When asked what she would say to those people who oppose the RUS or USF funding programs, Boyd replies: “Well, we have paid taxes all our lives like the rest of the population, so I feel we deserve the opportunity to have help getting communications service. We really felt out of touch with today’s modern world without phone or internet service, because so much of life today is geared towards the internet. We couldn’t even order clothes from a catalog or call our spouses to let them know we would be home late if we had an emergency at work. A lot of residents here died of old age waiting for phone service to reach them.”
Boyd says her biggest problem now is training herself not to fall and break a leg to answer the phone, because she still gets so excited each time she receives a call. “People who have always been connected don’t realize the convenience of having a phone. Before Timberline installed our service, I would drive 11 miles to Verlot ranger station to make a call, and luckily, because I was a ranger, I had a key to go inside to use the phone. The rest of people in Silverton would have to use the phone booth outside the ranger station, which wasn’t ideal in the dead of winter.”
Bott says having a telecommunications infrastructure will bring more stability and opportunity to the community. “Several of the residents have told us they are really happy they can finally do some work from home—and some people will now even be able to telecommute fulltime. For some, their home in Silverton was their secondary dwelling, but they said it would become their primary dwelling once they had phone service, so it was a good opportunity for the community. They can connect and talk with the world. Our phone service gives them access to advanced EMT services—before all they had was one radio in town, which only worked sometimes, and in emergencies they used this faulty radio to call for help. Now they will all have 911 phone access—it’s a safety issue they were worried about. They also become citizens of the USA, and get connected to the country’s network, so it’s a very god thing for them overall.”
Bott reckons Silverton will have a network probably more advanced than Seattle, because the Silverton network has more modern electronics, and the copper is newer. Although Timberline Telecom designed the original network for a fiber optic build, they ultimately had to use copper because the homes in Silverton don’t have electricity yet. “To install fiber to the home, you need power on the home, and basically the last place for power along the line was our central office, so we had to use copper to power the dial tone. But everything was engineered and constructed to allow us to provide broadband to everyone there in the future, and that will be our next phase—to turn on the broadband in six months to year.”

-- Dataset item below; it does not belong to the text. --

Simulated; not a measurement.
{"formula": "Bi2GeO5", "space_group": "Cmc2_1", "property": "effective masses", "method": {"name": "r²SCAN without spin–orbit coupling or phonons, as the bare bands' conductivity masses, averaged over each edge's carriers at 300 K", "program": "The DFT code and BoltzTraP2 26.3.1", "known_error": "Without spin–orbit coupling, masses in compounds of Tl, Pb, Bi, Po or At can be far off, and in our tests on two lead chalcogenides were about four times the measured ones or more."}, "notes": ["A carrier's mass is the harmonic mean over directions.", "The distance to the next band is the least at one k-point, among the states within 0.1 eV of the edge.", "Spin–orbit coupling on its heavy atoms can change the masses markedly.", "Coordinates of k are in the reciprocal axes of the conventional cell.", "The remaining notes are on the crystal's structure and ground state.", "With spin–orbit coupling a gap in r²SCAN is usually too narrow, so it needn't be nearer the real one than the gap without."], "caution": "The crystal's structure or ground state is in some doubt; see the notes after the results.", "structure": {"cell": {"a": 15.722, "b": 5.52, "c": 5.402}, "sites": [["Bi", "8b", 0.1684, 0.2194, 0], ["Ge", "4a", 0, 0.3138, 0.4577], ["O", "4a", 0, 0.4164, 0.7717], ["O", "8b", 0.0959, 0.1682, 0.4064], ["O", "8b", 0.2481, 0.0147, 0.7235]], "relaxed_in": "r²SCAN", "starting_structure": "a calculated one from the Materials Project"}, "values": {"electron_mass_mₑ": 0.56, "electron_masses_by_direction_mₑ": {"along c": 0.41, "along b": 0.44, "along a": 1.5}, "electron_density_of_states_mass_mₑ": 0.62, "effective_density_of_conduction_states_at_300_K_per_cm3": 1.2e+19, "conduction_bottom_at": "zone-boundary point k = (1, 0, 0)", "distance_to_the_next_conduction_band_eV": 1.1, "hole_mass_mₑ": 2.0, "hole_masses_by_direction_mₑ": {"along a": 0.89, "along c": 5.5, "along b": 5.9}, "hole_density_of_states_mass_mₑ": 2.8, "effective_density_of_valence_states_at_300_K_per_cm3": 1.2e+20, "valence_top_at": "Γ", "distance_to_the_next_valence_band_eV": 0.26}, "ground_state": {"method": "r²SCAN", "program": "dft", "energy_above_hull_meV_per_atom": 8, "magnetic_order": "none"}, "notes_on_the_results": {"notes": ["The remaining notes are on the crystal's structure and ground state.", "Learned potentials relaxed some other structures of this formula and put them higher, and DFT didn't calculate them, so one may still be lower.", "Without spin–orbit coupling, a wide gap in r²SCAN of an oxide of Bi is typically within about 10% of the measured edge of absorption."]}, "run_times": {"this_property": ["r²SCAN single point with band energies, 2 runs (16 atoms, 36 k-points): 17 s (bands at 42 k-points) and 32 s (bands at 50 k-points) on 4 vCPUs (AMD EPYC).", "r²SCAN single point with band energies, 4 runs (16 atoms, 36 k-points): from 38 s (bands at 269 k-points) to 48 s (bands at 320 k-points) on 16 vCPUs, summing to 2.8 min.", "BoltzTraP2, band interpolation and Boltzmann transport (16 atoms, 5 bands, 565 irreducible k-points): 19 s on 4 vCPUs (AMD EPYC).", "Together these used 49 vCPU-minutes."]}}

The network cost about two million dollars to build, and service has been installed in 31 homes since Timberline began hooking people up on 17th July, 2006. Bott feels a great sense of accomplishment now that the residents finally have service. “Our loan application was submitted in 1999, so we are pushing 7 years. It’s been a long process, but, it’s another good example of USF doing what it was designed to do, even though Silverton was a high cost area. An investment like this is never going to be a cash cow, it’s more of a challenge than anything, but it’s been rewarding to see the phones working. It’s really relief to see that the customers have service.”
How do the residents of Silverton feel? “Celebrating in a way,” says Bott, “Making a lot of phone calls.”